Throughout the first hundred years of Rotary, presidents of Rotary International have come from every corner of the world. Four of the most outstanding have been Canadians who were elected during the first half of the twentieth Century, when the vision and objects of the organization were being shaped and expanded. Leslie Pidgeon, the first Canadian president, initiated innumerable new service projects. He used his remarkable financial talents to set up a long-term fiscal plan for the organization. Crawford McCullough came to be called Rotary's greatest ambassador. In the thirty-five years following his presidency, he and his wife travelled effortlessly, visiting Rotary Clubs around the word, preaching brotherhood and arguing that Rotary unity could solve many of the world's problems. Internationalist John Nelson travelled the Rotary world promoting fellowship and friendship among peoples. Arthur Lagueux, the most recent Canadian president played a prominent role in the general administration of the organization serving on twenty-two committees between 1943 and 1956.

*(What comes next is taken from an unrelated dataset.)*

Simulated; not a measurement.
{"series": "Films of Al2CuMg (space group Cmcm) with diffuse faces", "what_changes": "the face and the current's direction", "about": "These values are gathered from the members' own records, and the series may have further members that aren't given here. A pair of members is compared in the methods that have both. The methods disagree on it if two put it in opposite orders, each by more than any stated margin, and it's otherwise too close to tell if one is within that margin. Signs are counted likewise. A percentage is null where the mean size is within the margin. Agreement between methods doesn't show that they're right.", "quantities": [{"quantity": "the resistivity at 10 nm and 295 K, in µΩ cm", "methods_and_checks": ["Plane-wave PAW DFT, on perfect crystals, each at its functional's own 0 K lattice. Each film or square line is a flawless single crystal at 295 K, with the bulk's bands, and with walls that are assumed to scatter every electron diffusely. Grain boundaries, liners, surface states and confinement are left out, so the narrowest widths only show that model's limit. It's solved in the relaxation-time approximation, in which each state takes the transport time of the nearest patch of the Fermi surface in the bulk's full Boltzmann solution for scattering by phonons. A mean is over 192 evenly spread orientations, as for long grains in series. This model passed its lab check on elemental metals' films. With diffuse faces the main method differed from 16 measured rises in resistivity of thin single-crystal films, of 6 elemental metals and nearly all from one laboratory, by 39% on average (12 too low), where our limit for passing is 50%, and gave about half of the one magnet's. It differed from 12 less certain values by a factor of 1.5 on average. An earlier study of this model missed a stricter limit on more films. Lines are unchecked. No compound has a firm check. The indices count a conventional cell whose a, b and c are 3.98, 9.23 and 7.07 Å."], "members": [{"member": "(001), with the current along [100]", "r²SCAN": 12.2, "PBEsol": 11.6, "RPBE": 12.5}, {"member": "(001), with the current at right angles to [100]", "r²SCAN": 15.4, "PBEsol": 14.5, "RPBE": 15.8}, {"member": "(100), with the current along [001]", "r²SCAN": 8.49, "PBEsol": 7.88, "RPBE": 8.97}, {"member": "(100), with the current at right angles to [001]", "r²SCAN": 15.1, "PBEsol": 14.2, "RPBE": 15.5}, {"member": "(010), with the current along [100]", "r²SCAN": 8.32, "PBEsol": 7.89, "RPBE": 8.88}, {"member": "(010), with the current at right angles to [100]", "r²SCAN": 8.53, "PBEsol": 8.14, "RPBE": 9.24}, {"member": "(110), with the current along [1-10]", "r²SCAN": 16.7, "PBEsol": 15.9, "RPBE": 17.1}, {"member": "(110), with the current at right angles to [1-10]", "r²SCAN": 8.98, "PBEsol": 8.43, "RPBE": 9.52}, {"member": "(101), with the current along [10-1]", "r²SCAN": 12.4, "PBEsol": 11.9, "RPBE": 13.0}, {"member": "(101), with the current at right angles to [10-1]", "r²SCAN": 16.5, "PBEsol": 15.8, "RPBE": 17.1}, {"member": "(011), with the current along [100]", "r²SCAN": 12.1, "PBEsol": 11.6, "RPBE": 12.5}, {"member": "(011), with the current at right angles to [100]", "r²SCAN": 16.0, "PBEsol": 15.5, "RPBE": 16.6}, {"member": "(111), with the current along [1-10]", "r²SCAN": 16.6, "PBEsol": 16.0, "RPBE": 17.1}, {"member": "(111), with the current at right angles to [1-10]", "r²SCAN": 11.9, "PBEsol": 11.4, "RPBE": 12.5}], "agreement": {"margin": 0.1, "all methods": {"on_each_member's_sign": {"agree": 14, "disagree": 0}, "on_each_pair's_order": {"agree": 83, "disagree": 0, "too_close_to_tell": 8}}, "PBEsol against r²SCAN": {"on_each_member's_sign": {"agree": 14, "disagree": 0}, "on_each_pair's_order": {"agree": 85, "disagree": 0, "too_close_to_tell": 6}, "mean_difference": -0.606, "mean_absolute_difference_as_percent_of_the_mean_size": 4.7, "mean_absolute_difference_in_changes_between_members_as_percent_of_their_mean_size": 4.9}, "RPBE against r²SCAN": {"on_each_member's_sign": {"agree": 14, "disagree": 0}, "on_each_pair's_order": {"agree": 83, "disagree": 0, "too_close_to_tell": 8}, "mean_difference": 0.506, "mean_absolute_difference_as_percent_of_the_mean_size": 4.0, "mean_absolute_difference_in_changes_between_members_as_percent_of_their_mean_size": 3.5}}}]}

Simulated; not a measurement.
{"formula": "NiCl2", "space_group": "R-3m", "property": "the electronic and static permittivities, Born charges and optical vibrations at Γ", "method": {"name": "the dielectric response, starting from the crystal as relaxed in r²SCAN+U+rVV10 (U = 2.4 eV on Ni)", "program": "our DFT code", "run_in": "PBEsol+U", "as_run": ["Perturbation theory here doesn't take r²SCAN+U+rVV10 with spin, so the crystal was relaxed again in PBEsol+U, with a U of 6.2 eV on Ni. Its cell is then 8.2% larger, and its gap on the k-mesh is 2.91 eV."], "by_quantity": ["birefringence: PBEsol+U, of the electrons alone, at long wavelengths, on the crystal relaxed again in that, with a U of 6.2 eV on Ni; relaxed again to a c axis 9% longer than its ground state's; in size", "electronic permittivity, static permittivity: PBEsol+U, on the crystal relaxed again in that, with a U of 6.2 eV on Ni; relaxed again to a c axis 9% longer than its ground state's", "refractive index: PBEsol+U, of the electrons alone, at long wavelengths, on the crystal relaxed again in that, with a U of 6.2 eV on Ni; relaxed again to a c axis 9% longer than its ground state's"], "in_general": "Perturbation theory gives the electronic permittivity and Born charges, without dispersion corrections. Where it can't take the ground state's functional, the crystal is relaxed in another. Harmonic vibrations give the ions' part. Against measurements, r²SCAN's electronic permittivity was typically 5% off (HSE06's 2%), at worst 31% high or 66% low, and the top frequency 3%. Across 120 crystals, r²SCAN's static permittivity was typically 4% off below 20, and 21% above. Our DFT code gives the electrons' response and force constants. A repeat uses VASP. Our own scripts take slopes where VASP gives only forces or Berry phases, impose symmetry and sum rules, find the modes, and apply Gonze and Lee's formulas.", "caveats": ["In our tests on other crystals, without a U, PBEsol's electronic permittivity was typically 10% above measurement, and more at narrow gaps."]}, "notes": ["Our DFT code calculated the response to a field and the vibrations at Γ by perturbation theory in PBEsol+U, for the relaxed crystal, in its magnetic order."], "caution": "Some of these results are doubtful; see the notes after them.", "values": {"electronic_permittivity": "3.55 (relaxed again to a c axis 9% longer than its ground state's)", "static_permittivity": "5.1 (relaxed again to a c axis 9% longer than its ground state's)", "refractive_index": "1.884 (relaxed again to a c axis 9% longer than its ground state's)", "birefringence": "0.322 (relaxed again to a c axis 9% longer than its ground state's)", "lowest_optical_vibration_at_Γ_in_cm⁻¹": "167 (relaxed again to a c axis 9% longer than its ground state's)", "highest_vibration_at_Γ_without_the_longitudinal_shift_in_cm⁻¹": "286 (relaxed again to a c axis 9% longer than its ground state's)", "highest_vibration_at_Γ_with_the_longitudinal_shift_in_cm⁻¹": 298}, "structure": {"cell": {"a": 3.467, "c": 17.231}, "sites": [["Ni", "3a", 0, 0, 0], ["Cl", "6c", 0, 0, 0.2562]], "relaxed_in": "r²SCAN+U+rVV10 (U = 2.4 eV on Ni)", "starting_structure": "a measured one from the Crystallography Open Database"}, "notes_on_the_results": {"notes": ["Perturbation theory here doesn't take r²SCAN+U+rVV10 with spin, so the crystal was relaxed again in PBEsol+U, with a U of 6.2 eV on Ni. Its cell is then 8.2% larger, and its gap on the k-mesh is 2.91 eV. In our tests on other crystals, without a U, PBEsol's electronic permittivity was typically 10% above measurement, and more at narrow gaps.", "Electronic permittivity ε∞, with the ions held: 3.94 in the plane of a and b and 2.77 along c, with a mean of 3.55. Well below the gap and above the vibrations, the mean gives a refractive index of 1.884, and the birefringence is 0.322, with the lower index for a field along c.", "Born charges in e, as means over directions: Ni +1.76 (principal values +0.90, +2.19 and +2.19), Cl −0.88 (principal values −1.10, −1.10 and −0.45).", "Static permittivity, with the ions free and the cell held: 6.18 in the plane of a and b and 3.00 along c, with a mean of 5.12. Of the 1.57 that the ions add to the mean, 1.49 comes from the vibration at 226 cm⁻¹ (kinetic energy 55% Ni and 45% Cl). The polar vibrations' mean frequency, weighted by what each adds and taken over inverse squares, is 228 cm⁻¹.", "Optical vibrations at Γ, without the longitudinal shift, in cm⁻¹: 167 (×2), 226* (×2), 255, 286*. Those marked * are infrared-active. The lowest one's kinetic energy is 100% Cl, and the highest one's 55% Ni and 45% Cl. With the field that a long polar wave brings, the highest frequency in any direction is 298 cm⁻¹.", "In PBEsol+U the crystal relaxed again to a c axis 9% longer than its ground state's. So a difference from a value for the ground state's structure may be partly the structure's."], "on_the_method": {"caveats": ["In PBEsol+U the crystal relaxed again to a c axis 9% longer than its ground state's. So a difference from a value for the ground state's structure may be partly the structure's."]}}, "run_times": {"this_calculation": ["Our DFT code, PBEsol+U single point (6 atoms, 100 k-points, spin-polarised): 6 s on 4 vCPUs (AMD EPYC).", "Our DFT code, PBEsol+U relaxation, 3 runs (6 atoms, spin-polarised): from 7 s (100 k-points, 2 steps) to 26 s (100 k-points, 11 steps) on 4 vCPUs (AMD EPYC), summing to 47 s.", "Our DFT code, PBEsol+U single point with band energies, 3 runs (6 atoms, 289 k-points, spin-polarised): from 7 s (bands at 11 k-points) to 9 s (bands at 60 k-points) on 4 vCPUs (AMD EPYC), summing to 24 s.", "Our DFT code, PBEsol+U DFPT Γ-point phonons, permittivity and Born charges with their ground state (6 atoms, 128 k-points, 128-point k-mesh for the field's response in a reduced basis, spin-polarised): 64 s on 16 vCPUs (AMD EPYC).", "Together these used 22 vCPU-minutes."]}}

Brief biographies of these remarkable Rotarian leaders follow.

 

Prepared by PDG Jim Angus

 


 

E. Leslie Pidgeon D.D. (1917-18)

 

Dr. Leslie Pidgeon was the seventh president of Rotary International, and the first president who was not a citizen of the United States. He was the first international president from Canada and the first international president to exemplify in his person and actions that Rotary represents the same values on either side of any national boundary.

 

Born on a farm in Quebec, Dr. Pidgeon became a nationally prominent United Church minister. He graduated from Queen's University in Kingston and the Presbyterian Theological College in Montreal. His first ministry was in Markham, Ontario, where he rose to fame throughout the province as an inspiring clergyman. Later, he played a key role in the union of Presbyterian, Methodist, and Congregational Churches in Canada to form the United Church of Canada.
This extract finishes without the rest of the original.